* WHAT THE TASK ASKS:
In the entries below, spot each line with the word "axis" and copy it.

==== GIVEN ENTRIES ====

At the HSE06 level, Li4HF3 in Pm-3m, No. 221 (+1.5% strain applied along the [111] axis) shows a theoretical band gap of 8.55 eV.
According to CAM-B3LYP, MgHg2S3 in Cc, No. 9 (-2.4% strain applied along the [010] axis) has a theoretical band gap of 4.18 eV.
According to HSE06, chalcopyrite AgAlS2 in I-42d, No. 122 has a theoretical band gap of 3.18 eV. Measurements on AgAlS2 (I-42d) find a band gap of 3.13 eV (chalcopyrite).
At the HSE12s level, NiAg2Cu2Ir2 in P1, No. 1 (P1 site ordering, fraction of unlike pairs = 46%) shows a theoretical band gap of 0.00 eV.
According to MS2, FrCrTe2 in R-3m (on the lattice of FrCrSe2) (remark: doubtful: the gap is so narrow that the bands may be crossed or inverted) has a theoretical band gap of 0.12 eV.
According to GLLB-SC, wurtzite ZnSe (-2.25% strain applied along the [1-100] axis) has a theoretical band gap of 2.15 eV. Measurements on unstrained ZnSe (wurtzite, P63mc) find a band gap of 2.8 eV.
At the HSE06 level, In4B2Sb3As3 in P-4m2, No. 115 shows a theoretical band gap of 0.00 eV.
According to DSH, Pb2CdZnSe4 in Pm (at 0.5 GPa) has a theoretical band gap of 2.12 eV.
According to LDA, MoAsP in Pca21 has a theoretical band gap of 0.00 eV.
According to PBEsol+DMFT, Ta2TiWCo8 in P-4m2, No. 115 (pressure: 8 GPa) has a theoretical band gap of 0.00 eV.
According to optPBE-vdW, K2Mg2SbBi in P21/m, No. 11 has a theoretical band gap of 0.87 eV.
According to r2SCAN, BaMgAu2Zn in F222, No. 22 (chemically ordered, F222) has a theoretical band gap of 0.00 eV.
At the HSE06+D3(BJ) level, Pt5S3Se6Te in P3m1, No. 156 shows a theoretical band gap of 0.00 eV.
According to r2SCAN, a two-dimensional (2D) nanosheet of HfZrTi2Se8 (uniaxial strain ε_yy = +1%, y in-plane and ⊥ shortest lattice vector) has a theoretical band gap of 0.26 eV.
According to GW (G0W0@r2SCAN), NaCuBi2O2S2 in P-4m2, No. 115 has a theoretical band gap of 1.37 eV.
According to HSE06, Ca2NiN2 in C2/m, No. 12 (+1% strain applied along the [010] axis) (remark: doubtful) has a theoretical band gap of 0.68 eV.
According to HSE06, LaY2O4 in Cmcm (-0.75% biaxial strain in the (001) plane) has a theoretical band gap of 0.00 eV.
At the HSEsol level, Co5Ni in Cmmm, No. 65 (+0.8% strain applied along the [100] axis) shows a theoretical band gap of 0.00 eV.
According to r2SCAN+rVV10, Nb3Ru6AlAg2 in Immm, No. 71 has a theoretical band gap of 0.00 eV.
At the HSE06 level, In in R-3m shows a theoretical band gap of 0.00 eV. Experiment gives In (I4/mmm) a band gap of 0 eV (a metal, no gap).
According to MS1, VPd4Au3 in Fmmm, No. 69 has a theoretical band gap of 0.00 eV.
According to r2SCAN, Zr6RuCd2 in P-62m, No. 189 has a theoretical band gap of 0.00 eV.
At the r2SCAN level, Cd7S5SeTe in R3m, No. 160 (pressure: 4.5 GPa) shows a theoretical band gap of 0.00 eV.
According to HSE06, triclinic double perovskite Sr2MgMoO6 has a theoretical band gap of 3.60 eV. Experiment gives it an optical gap of 2.7 eV (at room temperature, from the onset of optical absorption).
According to HSEsol, a sheet of SnZrS2Se2 has a theoretical band gap of 0.00 eV.
According to HSE06+D3(BJ), C2H6Hg in P21/c has a theoretical band gap of 5.18 eV.
At the HSE12s level, MgAgAs-type ErNiSb (+2% (110) biaxial strain) shows a theoretical band gap of 0.00 eV.
According to non-SCC DFTB+LJ (tight binding), Chevrel-phase Mo3S4 (-2.25% strain applied along the [1-100] axis) (remark: doubtful: the cell isn't fully relaxed) has a theoretical band gap of 0.12 eV. In experiments on unstrained Mo3S4 (Mo6PbS8 type, R-3), the band gap is 0 eV (a metal, no gap).
At the DD-r2SCANH level, InAlS2Se in Cmc21, No. 36 shows a theoretical band gap of 3.08 eV.
At the LDA level, ZrRuMnAl in F-43m (+1.6% uniaxial strain along [001]) shows a theoretical band gap of 0.00 eV.
According to DD-r2SCANH, Sr2MgTe3 in P-3m1 (P-3m1 order with 17% unlike pairs) has a theoretical band gap of 2.35 eV.
According to r2SCAN, Rb2KNaCu2P2 in Pm, No. 6 has a theoretical band gap of 1.24 eV.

====

* TASK RESULT:
At the HSE06 level, Li4HF3 in Pm-3m, No. 221 (+1.5% strain applied along the [111] axis) shows a theoretical band gap of 8.55 eV.
According to CAM-B3LYP, MgHg2S3 in Cc, No. 9 (-2.4% strain applied along the [010] axis) has a theoretical band gap of 4.18 eV.
According to GLLB-SC, wurtzite ZnSe (-2.25% strain applied along the [1-100] axis) has a theoretical band gap of 2.15 eV. Measurements on unstrained ZnSe (wurtzite, P63mc) find a band gap of 2.8 eV.
According to HSE06, Ca2NiN2 in C2/m, No. 12 (+1% strain applied along the [010] axis) (remark: doubtful) has a theoretical band gap of 0.68 eV.
At the HSEsol level, Co5Ni in Cmmm, No. 65 (+0.8% strain applied along the [100] axis) shows a theoretical band gap of 0.00 eV.
According to non-SCC DFTB+LJ (tight binding), Chevrel-phase Mo3S4 (-2.25% strain applied along the [1-100] axis) (remark: doubtful: the cell isn't fully relaxed) has a theoretical band gap of 0.12 eV. In experiments on unstrained Mo3S4 (Mo6PbS8 type, R-3), the band gap is 0 eV (a metal, no gap).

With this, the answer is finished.